There are usually a range of sources for population and employment data. Different sources have different levels of reliability, and in many cases, incompatible boundary regions. To make best use of this data, and to ensure the highest degree of compatibility between the disparate sources, TransPosition has developed a new computer algorithm to combine the different sources to produce population and employment series projections so that the data is consistent.
Firstly, a hierarchy is put in place based on our degree of confidence in each source; which were generally higher for the demographics contained in smaller regions. To explain this a little further, here is an example. The Australian Bureau of Statistics (ABS) defines its data by different statistical areas (SA). At the SA2 level the employment is spread over SA2 boundaries across the state. Therefore, within a SA2 region the locations of the specific population and employment areas is not known, the employment is merely spread evenly over that region. SA1 regions are smaller areas and so we get more confident about the locations that contain the population and employment and with the collector district we have even smaller areas that the employment and population data are located in and so this means we are even more accurate. The point demographics are the best estimate we have regarding the exact locations of employment for certain industries however assumptions usually have to be made for the actual employment numbers and so we need to constrain these numbers to the higher level regions.
In the model, each node in the network will have population and employment associated with it. As the model works at a point level, one point in a collector district may also be contained in SA1 and SA2 layers. Therefore, given the defined hierarchy mentioned above, we can now start constraining the data to get consistency across all the regions.
We show an example here for Queensland, Australia.
The order of confidence is set out below with 1 being the best data we have.
- Toowoomba Regional Council (TRC) - collector district (CD)
- South East Queensland (SEQ) - SA1
- Queensland (QLD) - SA1, SA2
- Point Demographics
Collation process for employment
The steps implemented for combining all the layers together for employment is listed below.
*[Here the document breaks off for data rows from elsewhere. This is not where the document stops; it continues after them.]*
# A fitted model's guesses for materials that may not exist (not first-principles results)

When a GaSb0.5As0.5/Ga0.3125Al0.6875As heterostructure grown on In0.8125Al0.1875P(001) is calculated with ML-HSE06 + spin-orbit coupling (remark: this method failed a lab check), the conduction band offset of Al0.6875Ga0.3125As with respect to GaAs0.5Sb0.5 is 0.16 eV.
When a ScGa2 contact on CdS(0001) is calculated with ML-r2SCAN with HSE06 band edges (remark: this method failed a lab check), the Φ_Bn is -0.36 eV.
We ran ML-r²SCAN on a neutral Fe monovacancy in hexagonal Fe5In3 (P6_3/mcm) (under iron-rich conditions) and found that its defect formation energy is 0.45 eV.
We ran ML-r2SCAN+rVV10 on rhombohedral NbCdAgHCl9 (R-3) and found that its m_h* is 3.6 m_e.
When monoclinic C7H4Ag3O5P (P2_1/c) is calculated with ML-r2SCAN+rVV10, the m_h* is 2.84 m_e.
We ran ML-r2SCAN with HSE06 band edges on Bi-site W in orthorhombic Bi2TeSeO (Ibam) (remark: further charges may be stable) and found that its (+1/0) donor level above the valence band is 0.73 eV.
We ran ML-r²SCAN on tetragonal CrW4 (P-42m) and found that its α_V/3 at 300 K is 4.8 ppm/K.
When orthorhombic Ti3Mn2V2Fe3 (Amm2) is calculated with ML-GGA-PBEsol, the room-temperature resistivity is 36.6 uOhm cm.
We ran ML-r2SCAN+rVV10 on TaNb2Te2 in bilayer form (remark: this method failed a lab check) and found that its work of separation W_sep is 0.409 J m-2.
When Mg-site Cr in monoclinic Mg2CdSe3 (Cc) is calculated with ML-r2SCAN+rVV10 with HSE06 band edges (remark: further charges may be stable), the (0/-1) acceptor level above the valence band is 2.59 eV.
When Ag2As3P3H10C8 (P-1) is calculated with ML-r2SCAN+rVV10, the m_h* is 1.24 m_e.
When Ag(001) deposited on BaWO4(001) (scheelite structure) is calculated with ML-r2SCAN+rVV10 with HSE06 band edges, the Φ_Bn is 1.94 eV.
When the Al3Cu/a-ZrO2 interface is calculated with ML-r²SCAN (remark: a learned potential made the glass), the work of separation with slabs frozen at the interface geometry is 1.96 J m-2.
We ran ML-r2SCAN+rVV10 with HSE06 band edges on an interstitial H atom in orthorhombic Cs3VTe4 (Pnma) (at the chemical potential limit most favorable to the defect) (remark: further charges may be stable) and found that its formation energy ΔE_f with the Fermi level at the center of the bandgap is 1.42 eV.
We ran ML-r2SCAN+rVV10 with HSE06 band edges on P6/mmm BaAg5(10-10) on Pmc21 ScAlN2(010) [wurtzite (10-10)] (remark: this method failed a lab check) and found that its Φ_Bn is 2.41 eV.
We ran ML-HSE06 on the (100) surface of Sr4CeZrAg4S10 (C2/c) (from the bulk band edges) and found that its ionization potential is 5.09 eV.
When orthorhombic Ta12Sn3As (Pmmm) is calculated with ML-r²SCAN, the bulk modulus B is 197 GPa.
We ran ML-r²SCAN on Te and Ra on each other's sites in RaMo2TeO9 (P21) (charge: 0) and found that its antisite pair formation energy (nearby sites) is 2.84 eV.
We ran ML-r²SCAN on a neutral S monovacancy in cubic PdPS (P2_13) (under sulfur-rich conditions) and found that its defect formation energy is 1.57 eV.
We ran ML-r2SCAN+rVV10 with HSE06 band edges on Sb-site Te in triclinic SrSb2F12 (P-1) (remark: further charges may be stable) and found that its (+1/0) donor level above the valence band is 4.47 eV.
We ran ML-r²SCAN on trigonal In11S16 (P3_1) and found that its estimated band gap is 0.07 eV.
We ran ML-r2SCAN+rVV10 on La6Mg10Ir5Ru3 (R-3m) and found that its estimated band gap is 0.00 eV.
We ran ML-r2SCAN+rVV10 on the 1L MoSSe (Se side down)/ZrSiTe interface and found that its unrelaxed interfacial cleavage energy is 0.29 J m-2.
We ran ML-r2SCAN+rVV10 on the 1L WS2/IrTe2 interface and found that its unrelaxed interfacial cleavage energy is 0.30 J m-2.
When monoclinic C2H4K2N8O2 (P2_1/c) is calculated with ML-r2SCAN+rVV10, the m_h* is 11.1 m_e.
When AlAs0.9375Sb0.0625/Al0.875Ga0.125As on GaAs(001) is calculated with ML-HSE06 + spin-orbit coupling (remark: this method failed a lab check), the conduction band offset of Al0.875Ga0.125As with respect to AlAs0.9375Sb0.0625 is 0.09 eV.
When triclinic SiPbSI2O10 (P-1) is calculated with ML-r2SCAN+rVV10 (remark: without LO-TO splitting), the highest phonon wavenumber at q = 0 (without LO–TO splitting) is 1104 cm⁻¹.
When Cu3Ge(001) (Pmmn) on a Bi2Te2S(0001) (R-3m) substrate is calculated with ML-r2SCAN+rVV10 with HSE06 band edges (remark: this method failed a lab check), the Φ_Bn is -0.74 eV.
When a Rb monovacancy in monoclinic RbSn2(AsO4)3 (Pc) is calculated with ML-HSE06 (remark: further charges may be stable), the (0/-1) acceptor level above the valence band is 0.77 eV.
We ran ML-r2SCAN+rVV10 on the 1L InSe/Ag(110) interface and found that its unrelaxed interfacial cleavage energy is 0.62 J m-2.
We ran ML-r2SCAN+rVV10 with HSE06 band edges on O vacancy in Ra5P2O2 (Ima2) (remark: further charges may be stable) and found that its (+1/0) donor level above the valence band is 1.40 eV.
We ran ML-r²SCAN on trigonal MnSi2B2O8 (P321) (remark: without LO-TO splitting) and found that its highest phonon wavenumber at q = 0 (without LO–TO splitting) is 1246 cm⁻¹.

The TRC collector district employment projections gets subtracted from SEQ SA1 employment projections since we are most confident in the TRC data
Then whatever is left of the TRC collector district employment projections gets subtracted from the QLD SA2 employment projections since some of TRC is not contained in SEQ
Whatever is left from the SEQ SA1 employment projections then gets subtracted from the QLD SA2 employment projections. The QLD SA2 level projections is the level we are least confident about as SA2 is a larger area than SA1 and collector district.
The point demographic employment sites first get constrained by TRC CD, SEQ SA1 and QLD SA2 (in that order) so that the employment numbers at each point are never higher than the employment in the larger regions. For example, if 50 mining employees at a site but TRC CD only had 20 mining employees then then this step would factor down the mining employees at that point to 20 to be consistent with the higher level (TRC CD) layer.
After we trust the point demographic employment numbers more by constraining them with the higher levels of data, we then subtract the point demographic employment sites from TRC,SEQ and QLD as before.
Collation process for population
Combining all the layers for population is similar to the employment method, only simpler, as we do not have to deal with the point demographics. The steps implemented for combining all the information for population is listed below.
The TRC collector district population projections gets subtracted from SEQ SA1 population projections since we are most confident in the TRC data
Then the remaining TRC collector district population projections gets subtracted from the QLD SA1 population projections
Whatever is left from the SEQ SA1 population projections then gets subtracted from the QLD SA1 population projections which is the level we are least confident about
Note that this approach is not guaranteed to give optimal projections but it is the best method we have to keeping consistency across regions and deal with the different data sources and confidence in this data. It is difficult to see how a more realistic approach could be developed without implementing a full land use supply/demand model which is clearly beyond the scope of this work.